SOURCE DOCUMENT:
____

With previous versions of Windows, you could just go to the Adobe Flash Player Download page and re-install Flash if needed:


Oh, I don’t have Flash installed and I need to download it? Great, I’ll just click on that “Adobe Flash Player download” link … and then it displays this helpful message:


The Adobe site auto-detects that I’m running Windows 10 and helpfully redirects me to a page that tells me I “do not need to install Flash Player,” after the previous page had explained that my Flash Version is “not installed.” And just to be safe, they won’t even let me try to install it.

They also suggest checking whether the Flash Player is enabled, and sure enough my “Not installed” Flash player is “enabled”:


In Edge, you can even see the contradictory messages at the same time, by popping up the Advanced Settings sidebar. My Flash Player is “currently disabled,” but the setting says I’m using it:


After wasting a bunch of time on this issue, I decided to bite the bullet and call our internal support hotline. I’ll not air the details publicly here, but let’s just say it was my worst experience ever with our internal support. It ended with a frustrated guy telling me “this is between you and Adobe support.” 🙂

Then my teammate William had a good suggestion: contact the Web Platform team. And that went great! They were very interested in understanding what was going on, and after about 20 emails back and forth I’m back to being able to waste time on Facebook videos with either Edge or IE 11!

____

GOAL OF THE EXERCISE:
According to the text about Flash Player trouble on Windows 10, which team did William suggest contacting?

INFORMATION SUPPLIED:
____

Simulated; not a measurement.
{"material": "amorphous Ga₀.₇Tb₀.₃O₁.₅ on 4H-SiC", "family": "amorphous insulators on GaN and silicon carbide", "design": {"channel": "4H-SiC", "host": "Ga", "guest": "Tb", "share": 0.3, "nitrogen": 0}, "what": "one cell of amorphous Ga₀.₇Tb₀.₃O₁.₅", "formula": "Ga32Tb14O69", "method": "Quenched from the melt with the learned potential PET-MAD, which also gave the vibrations, and relaxed with its cell in r²SCAN (our DFT code). The gap with vibrations is from one snapshot, so its difference from the gap at rest is noisy. A gap is at Γ. It passes over one filled level for every 20 anions, and up to as many empty ones that are spread over fewer than ten atoms. The optical permittivity is from r²SCAN in VASP.", "check_against_measurements": {"summary": "Barriers for holes were compared with 18 photoemission values from three groups, mostly of simple oxides on GaN. A change of insulator within one group's values was 0.63 eV off, against 1.03 eV for predicting no change, but among the metal oxides alone it was hardly better than predicting no change. Barriers for electrons failed the same check (1.6 eV off, no better than no change), and oxynitrides, the interface's own dipole and the other properties are unchecked.", "properties": {"barrier for holes": {"bar": "missed, with an error in a change of 0.63 eV, where 0.5 was allowed and predicting no change gives 1.03", "least_change_taken_as_resolved": "0.65 eV"}}, "failed": {"barrier for electrons": "an error in a change of 1.63 eV, against a bar of 0.50 and 1.60 for predicting no change"}}, "known_limit": "Against 12 measured cases on GaN and SiC, ten of this method's conduction edges were within about 0.8 eV, as often high as low. MgO's was about 3 eV too low, and that of an oxide of Al and Ti 1.5 eV too high. So a change in the barrier for electrons between insulators was no better than predicting none. Where our DFT code holds a lanthanide's 4f shell in the core, it uses pslibrary's PAW files with an added f projector. That projector was set by agreement with VASP, so a repeat in VASP isn't wholly independent.", "caveats": ["The learned potential treated Tb as Y. DFT has Tb with its 4f shell in the core, so the edges leave out any 4f levels.", "By our own rule, a cell is partly crystallised if its cations' strongest Bragg peak is over half a perfect crystal's. Glassy ones have 0.15 to 0.4 of it, and some lie between.", "The hybrid's gaps of these glasses can miss those of real films by about 2 eV either way. Silica's is 9.9 eV against a measured 8.9 (Afanas'ev and Stesmans, 2000), and MgO's barriers on GaN are 2.3 eV for holes and 0.1 for electrons, against a measured 1.2 and 2.8 (Supardan and colleagues, 2019)."], "quench_ps": 13.8, "partly_crystallised": false, "density_g_cm3": 5.819, "optical_permittivity_zz": 3.384, "gap_ev": {"r2scan": 3.203, "hse06": 4.311, "dielectric_dependent_pbe0": 5.492, "dielectric_dependent_pbe0_with_vibrations": 5.218}, "cations": {"Ga": {"anions_around": 4.188, "median_bond_angstrom": 1.857}, "Tb": {"anions_around": 6.5, "median_bond_angstrom": 2.325}}, "largest_force_left_ev_angstrom": 0.029, "structure_from_learned_potential": {"lattice_angstrom": [[11.692, 0.0, 0.0], [0.0, 11.692, 0.0], [0.0, 0.0, 11.692]], "sites_fractional": [["Tb", 0.8769, 0.5111, 0.4655], ["Ga", 0.4803, 0.7939, 0.5654], ["Ga", 0.1171, 0.5163, 0.2498], ["Ga", 0.3339, 0.1779, 0.5013], ["Ga", 0.2641, 0.9065, 0.4596], ["O", 0.22, 0.4049, 0.2987], ["O", 0.8776, 0.3639, 0.047], ["O", 0.5101, 0.4387, 0.6633], ["Ga", 0.9587, 0.3013, 0.1795], ["Tb", 0.5523, 0.4578, 0.0365], ["O", 0.363, 0.0624, 0.7845], ["O", 0.5696, 0.9746, 0.524], ["Ga", 0.3403, 0.3076, 0.2524], ["O", 0.5332, 0.2059, 0.8305], ["O", 0.1925, 0.5156, 0.983], ["O", 0.2972, 0.1804, 0.1723], ["O", 0.4837, 0.493, 0.4274], ["O", 0.4724, 0.1015, 0.0111], ["O", 0.5742, 0.6551, 0.2719], ["Ga", 0.3518, 0.5595, 0.4815], ["O", 0.1474, 0.6574, 0.1772], ["Ga", 0.4872, 0.9773, 0.3946], ["Ga", 0.1875, 0.5604, 0.6888], ["Ga", 0.6734, 0.7241, 0.3758], ["O", 0.9653, 0.2024, 0.6997], ["O", 0.7678, 0.1554, 0.9114], ["Tb", 0.5401, 0.0588, 0.6915], ["O", 0.9926, 0.4157, 0.5789], ["O", 0.3884, 0.6634, 0.5952], ["Ga", 0.7706, 0.4465, 0.7418], ["O", 0.5505, 0.8557, 0.0787], ["Ga", 0.6487, 0.9254, 0.1887], ["Ga", 0.1855, 0.1782, 0.0619], ["O", 0.3133, 0.5717, 0.7945], ["O", 0.4581, 0.4017, 0.196], ["O", 0.8391, 0.1919, 0.2248], ["O", 0.3383, 0.0408, 0.4201], ["Tb", 0.8229, 0.9532, 0.8103], ["O", 0.4629, 0.1978, 0.5901], ["Tb", 0.0328, 0.0646, 0.5659], ["O", 0.7835, 0.8523, 0.1325], ["Ga", 0.5468, 0.3525, 0.7865], ["O", 0.1245, 0.7848, 0.985], ["Ga", 0.2728, 0.4221, 0.8869], ["Ga", 0.337, 0.9099, 0.7994], ["O", 0.7652, 0.7911, 0.8899], ["O", 0.6447, 0.2921, 0.0751], ["O", 0.7389, 0.0671, 0.6714], ["O", 0.7522, 0.839, 0.6608], ["Ga", 0.8156, 0.2554, 0.3801], ["Ga", 0.3859, 0.1685, 0.8965], ["O", 0.694, 0.0604, 0.1109], ["O", 0.1748, 0.9316, 0.5804], ["O", 0.143, 0.4246, 0.7759], ["O", 0.2353, 0.4878, 0.5548], ["O", 0.6509, 0.2049, 0.3495], ["Ga", 0.8142, 0.2009, 0.6462], ["Tb", 0.0016, 0.4909, 0.9765], ["O", 0.4366, 0.4111, 0.8979], ["O", 0.2601, 0.2603, 0.9364], ["O", 0.6225, 0.9812, 0.856], ["O", 0.1773, 0.1951, 0.5241], ["O", 0.9999, 0.8672, 0.1988], ["O", 0.8556, 0.152, 0.4964], ["O", 0.4602, 0.871, 0.7019], ["Tb", 0.7616, 0.9574, 0.5113], ["O", 0.821, 0.682, 0.3987], ["O", 0.7444, 0.3897, 0.4316], ["Ga", 0.0122, 0.3522, 0.7192], ["Ga", 0.7846, 0.7308, 0.0314], ["Ga", 0.0946, 0.8357, 0.6834], ["O", 0.4311, 0.5999, 0.099], ["O", 0.3256, 0.6134, 0.3331], ["O", 0.961, 0.9713, 0.9551], ["O", 0.0478, 0.4294, 0.1434], ["O", 0.7855, 0.5646, 0.642], ["O", 0.9761, 0.9385, 0.6981], ["Ga", 0.539, 0.7098, 0.1278], ["Ga", 0.0327, 0.7502, 0.1033], ["Ga", 0.1114, 0.9353, 0.9369], ["Tb", 0.1233, 0.3621, 0.4557], ["O", 0.9222, 0.6514, 0.0488], ["O", 0.0374, 0.5718, 0.3737], ["O", 0.3929, 0.2776, 0.3954], ["Tb", 0.5745, 0.807, 0.8802], ["O", 0.173, 0.8172, 0.3712], ["O", 0.3845, 0.8203, 0.9192], ["O", 0.6517, 0.6373, 0.037], ["O", 0.0942, 0.6823, 0.6703], ["O", 0.6103, 0.715, 0.5219], ["O", 0.406, 0.8352, 0.4323], ["O", 0.0384, 0.176, 0.1131], ["Ga", 0.7001, 0.6941, 0.6558], ["Ga", 0.2572, 0.7379, 0.2696], ["Ga", 0.6761, 0.1958, 0.1971], ["Tb", 0.5628, 0.3321, 0.4844], ["O", 0.1826, 0.8944, 0.8016], ["O", 0.942, 0.9323, 0.4551], ["O", 0.6763, 0.413, 0.8734], ["O", 0.9616, 0.3319, 0.3448], ["O", 0.5122, 0.0044, 0.247], ["O", 0.7125, 0.3179, 0.6657], ["O", 0.3297, 0.8072, 0.1554], ["Ga", 0.4518, 0.5764, 0.7144], ["Ga", 0.6233, 0.1024, 0.9584], ["O", 0.5793, 0.6581, 0.7598], ["O", 0.2154, 0.0289, 0.0105], ["Ga", 0.7668, 0.3009, 0.9639], ["Tb", 0.9846, 0.7811, 0.3657], ["Ga", 0.4568, 0.5386, 0.2761], ["Tb", 0.3773, 0.9843, 0.1172], ["Tb", 0.9019, 0.0184, 0.1228], ["Tb", 0.2821, 0.6825, 0.0029], ["O", 0.906, 0.4194, 0.818], ["O", 0.6781, 0.8794, 0.3421]]}, "structure_after_r2scan": {"lattice_angstrom": [[11.309, 0.132, -0.223], [0.132, 11.652, -0.102], [-0.223, -0.102, 12.047]], "sites_fractional": [["Tb", 0.8924, 0.5279, 0.4769], ["Ga", 0.4827, 0.8023, 0.5685], ["Ga", 0.1095, 0.5335, 0.2477], ["Ga", 0.339, 0.1674, 0.489], ["Ga", 0.2587, 0.9031, 0.4456], ["O", 0.2121, 0.4151, 0.2914], ["O", 0.863, 0.3658, 0.044], ["O", 0.4948, 0.4367, 0.6662], ["Ga", 0.9561, 0.3186, 0.1801], ["Tb", 0.5485, 0.4681, 0.042], ["O", 0.3598, 0.0506, 0.7892], ["O", 0.5653, 0.9545, 0.5408], ["Ga", 0.339, 0.3186, 0.2544], ["O", 0.5199, 0.2104, 0.824], ["O", 0.172, 0.5042, 0.9585], ["O", 0.3046, 0.1888, 0.1728], ["O", 0.4894, 0.5019, 0.431], ["O", 0.4807, 0.0959, 0.016], ["O", 0.5722, 0.6537, 0.2636], ["Ga", 0.3515, 0.5723, 0.4778], ["O", 0.1503, 0.6652, 0.1629], ["Ga", 0.5004, 0.9623, 0.3981], ["Ga", 0.1786, 0.5467, 0.6746], ["Ga", 0.6674, 0.7169, 0.3768], ["O", 0.9709, 0.1903, 0.694], ["O", 0.7762, 0.135, 0.9458], ["Tb", 0.5406, 0.0579, 0.6958], ["O", 0.0134, 0.4154, 0.577], ["O", 0.3904, 0.6702, 0.5934], ["Ga", 0.7729, 0.4257, 0.7422], ["O", 0.562, 0.8708, 0.0911], ["Ga", 0.6582, 0.9209, 0.2142], ["Ga", 0.1921, 0.182, 0.0583], ["O", 0.2987, 0.5881, 0.7846], ["O", 0.4569, 0.4106, 0.1993], ["O", 0.8422, 0.2097, 0.2226], ["O", 0.3412, 0.0325, 0.406], ["Tb", 0.8307, 0.9573, 0.8168], ["O", 0.472, 0.1885, 0.5764], ["Tb", 0.028, 0.0571, 0.5539], ["O", 0.7758, 0.7969, 0.2095], ["Ga", 0.53, 0.3578, 0.7914], ["O", 0.13, 0.7898, 0.9759], ["Ga", 0.2627, 0.4041, 0.8801], ["Ga", 0.3457, 0.8959, 0.7998], ["O", 0.7772, 0.8474, 0.9607], ["O", 0.6321, 0.2892, 0.08], ["O", 0.7485, 0.0546, 0.6646], ["O", 0.7385, 0.8107, 0.7173], ["Ga", 0.8211, 0.2767, 0.3785], ["Ga", 0.3914, 0.1557, 0.8981], ["O", 0.7099, 0.0483, 0.1332], ["O", 0.1736, 0.9144, 0.5685], ["O", 0.1718, 0.3979, 0.7469], ["O", 0.2371, 0.4936, 0.5409], ["O", 0.6524, 0.2323, 0.3464], ["Ga", 0.8158, 0.1902, 0.629], ["Tb", 0.9797, 0.4939, 0.9758], ["O", 0.4274, 0.4248, 0.8999], ["O", 0.2629, 0.2524, 0.9366], ["O", 0.624, 0.982, 0.8547], ["O", 0.1778, 0.1786, 0.5137], ["O", 0.9888, 0.8896, 0.1636], ["O", 0.8708, 0.1741, 0.4875], ["O", 0.4698, 0.8625, 0.7097], ["Tb", 0.7679, 0.8948, 0.5439], ["O", 0.8192, 0.7077, 0.4357], ["O", 0.7519, 0.4114, 0.4387], ["Ga", 0.0236, 0.3382, 0.7086], ["Ga", 0.7752, 0.7373, 0.0671], ["Ga", 0.0922, 0.8238, 0.6689], ["O", 0.4167, 0.6044, 0.0866], ["O", 0.32, 0.6184, 0.331], ["O", 0.9831, 0.0008, 0.9313], ["O", 0.0355, 0.4474, 0.1416], ["O", 0.7897, 0.5479, 0.6516], ["O", 0.9576, 0.9171, 0.6736], ["Ga", 0.5077, 0.7289, 0.1286], ["Ga", 0.0353, 0.762, 0.0877], ["Ga", 0.1287, 0.9384, 0.925], ["Tb", 0.1397, 0.3511, 0.4482], ["O", 0.9185, 0.6595, 0.0476], ["O", 0.0215, 0.6039, 0.3542], ["O", 0.3726, 0.2905, 0.4018], ["Tb", 0.5951, 0.7978, 0.8812], ["O", 0.1621, 0.8358, 0.3405], ["O", 0.3986, 0.8057, 0.917], ["O", 0.638, 0.6526, 0.0318], ["O", 0.0778, 0.6695, 0.6572], ["O", 0.62, 0.7192, 0.5314], ["O", 0.4051, 0.8264, 0.4312], ["O", 0.044, 0.1952, 0.1093], ["Ga", 0.6915, 0.6699, 0.6668], ["Ga", 0.2582, 0.7441, 0.2578], ["Ga", 0.6742, 0.1984, 0.2022], ["Tb", 0.5675, 0.3376, 0.4913], ["O", 0.1844, 0.8811, 0.7905], ["O", 0.9233, 0.9349, 0.4442], ["O", 0.6765, 0.3995, 0.8698], ["O", 0.9682, 0.3507, 0.3413], ["O", 0.5287, 0.026, 0.2636], ["O", 0.7095, 0.3065, 0.657], ["O", 0.3634, 0.8138, 0.1753], ["Ga", 0.4404, 0.5805, 0.7136], ["Ga", 0.6351, 0.0616, 0.9853], ["O", 0.5794, 0.6384, 0.7714], ["O", 0.2271, 0.0301, 0.0127], ["Ga", 0.7485, 0.2886, 0.9718], ["Tb", 0.9572, 0.797, 0.3299], ["Ga", 0.459, 0.5421, 0.2842], ["Tb", 0.3868, 0.9992, 0.1373], ["Tb", 0.9135, 0.0522, 0.093], ["Tb", 0.2779, 0.665, 0.9654], ["O", 0.9205, 0.406, 0.8099], ["O", 0.6504, 0.8751, 0.3647]]}, "run_times": ["r²SCAN and HSE06 on the channel's crystal in our DFT code (8 atoms): 8 s on 16 vCPUs (Intel Xeon).", "melt, quench and vibrations of the glass with PET-MAD, 6 runs (115 atoms): 1,170 to 2,497 s each on 4 vCPUs (AMD EPYC, Intel Xeon).", "r²SCAN relaxation of the glass in our DFT code, 6 runs (115 atoms): 179 to 767 s each on 16 vCPUs (Intel Xeon).", "levels of the glass in our DFT code, once with HSE06 and twice with dielectric-dependent PBE0, 6 runs (115 atoms): 615 to 2,242 s each on 16 vCPUs (Intel Xeon).", "melt and quench of the insulator on the channel with PET-MAD, 10 runs (280 atoms): 1,416 to 3,960 s each on 16 vCPUs (AMD EPYC).", "r²SCAN relaxation of the stack in our DFT code, 10 runs (376 atoms): 241 to 422 s each on 16 vCPUs (Intel Xeon)."]}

____

SOLUTION TO THIS EXERCISE:
The Web Platform team.